Donald Trump’s rise has done an interesting thing to the American left: It has caused them to embrace the merits of federalism.
The idea that a centralized, unipolar state is the only way to transform an individualistic free market society into a collectivist socialist one has been central to the electoral and governing strategies of the Democrats and their left-wing fellow travelers for generations.
Small government and states’ rights advocacy has been the near-exclusive purview of Republicans (especially on the right-wing of the party) since at least the Second World War.
Yet suddenly, the champions of the progressive left (as well as politicians of the center, if truth be told) have started to embrace the idea of states and individuals doing what they had said only a central government could achieve. This strange and wonderful shift in outlook could help to finally reverse the long trend toward centralizing power in Washington, D.C. Let’s hope it lasts.
A monster of their own making
President Trump has awakened something in the left. Many of them have come to realize, for the first time, that an all-powerful state, and an over-mighty president, can result in outcomes other than social justice and redistributive economics. A myopic focus on top-down change has meant putting all the eggs in one basket, and now that basket is in the hands of man progressives find utterly odious.
I have written before how both major parties have helped make the presidency into a monster while neutering the power of the states and communities to conduct the basic affairs of governance. Such centralization can create “winner-take-all” politics that gradually undermine the republic as a whole.
The solution has always been to re-empower the states, and individuals.

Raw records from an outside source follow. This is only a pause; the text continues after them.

Computed values

DFT (PBEsol) run on tetragonal Al-Co compound AlCo [P4/mmm, no. 123] finished: mean atomic volume = 11.2 Å3/atom
MACE-MPA-0 (machine-learned potential) run on monoclinic Pd₂TeS₃ [P2₁, no. 4] finished: mean atomic volume = 18.9 Å3/atom
SevenNet-0 (machine-learned potential) run on HfZrGe2O8 [P2] finished: mean atomic volume = 12.6 Å3/atom
BLYP run on tetragonal Nb-Ni-Sn compound Nb₄NiSn [P4/mcc, no. 124] finished: mean atomic volume = 18.8 Å3/atom
DFT (PBE) run on trigonal TaGeSi [P3₂12, no. 153] finished: mean atomic volume = 15.5 Å3/atom
DFT (PBE) run on rhombohedral scandium orthoaluminate [R3c, no. 161] finished: mean atomic volume = 10.1 Å3/atom [experiment: ScAlO3 (Pnma): volume 9.30 Å³/atom (293 K, diffraction)]
SevenNet-0 (machine-learned potential) run on tetragonal rutile vanadium(IV) oxide (remark: doubtful: it relaxed to a cell whose proportions differ from the given one's by over 8%) finished: mean atomic volume = 10.3 Å3/atom [experiment: volume 9.77 Å³/atom (diffraction)]
PET-OMAD-S (machine-learned potential) run on monoclinic indium gallium sulfide InGaS₃ [C2/m, no. 12] finished: mean atomic volume = 21.5 Å3/atom
PBEsol+D3(BJ) run on B12AsP [R3m] finished: mean atomic volume = 8.8 Å3/atom
PET-OMat-S (machine-learned potential) run on orthorhombic Zn₃TeN₄ [Pmn2₁, no. 31] finished: mean atomic volume = 13.0 Å3/atom
PET-OMat-S (machine-learned potential) run on CuBiS2 [Pnma] finished: mean atomic volume = 22.4 Å3/atom [experiment: volume 21.81 Å³/atom (diffraction)]
PET-OMat-S (machine-learned potential) run on orthorhombic Al-Cu compound Al₂Cu [Cmcm, no. 63] finished: mean atomic volume = 14.5 Å3/atom [experiment: Al2Cu (I4/mcm): volume 14.96 Å³/atom (diffraction)]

Calculated properties

Sn$_3$Pd$_4$ScBa$_2$ (space group #115) by DFT (r2SCAN) -> real relative permittivity (n² − k²) at 633 nm -2.4, imaginary part of the dielectric constant at a wavelength of 633 nm 11
potassium hexafluoroplatinate (space group #164) by hybrid DFT (HSE06) -> calculated E$_g$ (direct) 4.87 eV, calculated E$_{gap}$ with SO coupling 4.67 eV, calculated direct gap E$_g$,dir with spin-orbit coupling included 4.67 eV
KPBr4 (space group P21/c) by r2SCAN+rVV10 -> K 3p electron count per atom (filled states) 6.0, VBM-referenced center of mass of the occupied K 3p partial DOS -12.69 eV, P 3p electron count per atom (filled states) 2.6, Br 4p electron count per atom (filled states) 5.3, VBM-referenced center of mass of the occupied Br 4p partial DOS -2.10 eV
HfCu$_2$Tl$_2$S$_4$ (space group #12) by DFT (r2SCAN) -> electron DOS mass m$_{de}$ 0.80 mₑ, conduction band effective density of states N$_c$ at 300 K 1.8e+19 cm⁻³, energy separation to the next conduction band 0.75 eV, m$_h$ 1.1 mₑ, hole density-of-states effective mass 2.3 mₑ, N$_v$ at 300 K 8.9e+19 cm⁻³
Sc2RhAl (space group P4/mmm) by DFT (r2SCAN) -> ρ × λ (worst axis) 14.2 ×10⁻¹⁶ Ω m²
Ra4CaS5 (space group R-3m) by r2SCAN+rVV10 -> volume per atom 33 A^3/atom
Fe$_2$Sr$_2$O$_5$ (space group #69) by r2SCAN+U -> spacing between the uppermost valence band and the next one of like spin 0.00 eV
Ga$_4$Pd$_3$La$_2$Ge (space group #115) by DFT (r2SCAN) -> La 5d electron count per atom (filled states) 2.0, centroid of the occupied La 5d PDOS (E$_F$ = 0) -2.39 eV, La 4f electron count per atom (filled states) 0.2, centroid of the occupied La 4f PDOS (E$_F$ = 0) -1.75 eV, Pd 4d electron count per atom (filled states) 9.2, centroid of the occupied Pd 4d PDOS (E$_F$ = 0) -3.39 eV
Cu3O2F2 (space group P21/c) by DFT (r2SCAN) -> second-order elastic constant C$_{11}$ 159 GPa, second-order elastic constant C$_{12}$ 75.5 GPa, second-order elastic constant C$_{13}$ 80.0 GPa, second-order elastic constant C$_{22}$ 123 GPa, second-order elastic constant C$_{23}$ 68.3 GPa, second-order elastic constant C$_{33}$ 137 GPa
Zn$_2$InO$_6$P (space group #15) by DFT (r2SCAN) -> calculated density 5.32 g/cm3
HfTiP2 (space group P-3m1) by DFT (r2SCAN) -> intensity reflection coefficient at 450 nm 44 %, intensity reflection coefficient at 550 nm 47 %, intensity reflection coefficient at 633 nm 54 %, intensity reflection coefficient at 650 nm 55 %
Ba2YbSeO6 (space group Fm-3m) by DFT (r2SCAN) -> shortest Se–O bond length 1.92 Å, shortest Yb–O bond length 2.22 Å, shortest Ba–O bond length 2.93 Å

It seems the left has awakened to this at last.
We’ll always have Paris
The fighting started when Trump announced his travel ban and immigration crackdown. Even as circuit courts challenged the ban on constitutional grounds, state governors and attorneys general began preparing to fight the new administration tooth and nail.
New York began destroying records that might be subpoenaed by the Feds that could expose immigrants to deportation action. States with sanctuary cities have also dug in their heels. It seemed they had finally wakened to the nightmare of sprawling federal power.
Yet it was the recent decision by Trump to leave the Paris Climate Accords that has truly awakened the left’s federalist streak.
The outrage across the progressive universe was palpable. Former New York City Mayor Michael Bloomberg stated publicly that states and other groups could still uphold the climate targets set out in the Paris agreements.
Lo and behold, a raft of cities, states, and corporations have committed to continuing to honor the Paris Accords’ carbon-emissions and renewable’s targets. In other words, the central government was not necessary to lead the country or the world on carbon emissions reduction. I doubt these groups and individuals even recognize the irony of their own assertions.
Laboratories of democracy
So it turns out, all the left needed to realize that private actors and individual states were effective change agents was an orange rage golem in the White House. We can only hope that this new-found love of federalism will outlast the current administration and lead to a new flowering of our federal model.
The great strength of a federal system is that it permits experimentation and differentiation, while providing citizens with two great assets: A set of core, unimpeachable rights and the ability to vote with their feet, moving to other states when one does something outrageous.
Today our states are in disarray due to neglect by a political class only concerned with the top jobs in the nation’s capital. They also suffer because they have lost the will and skills to innovate; with buy-in from all sides of the political spectrum, perhaps that can at last change.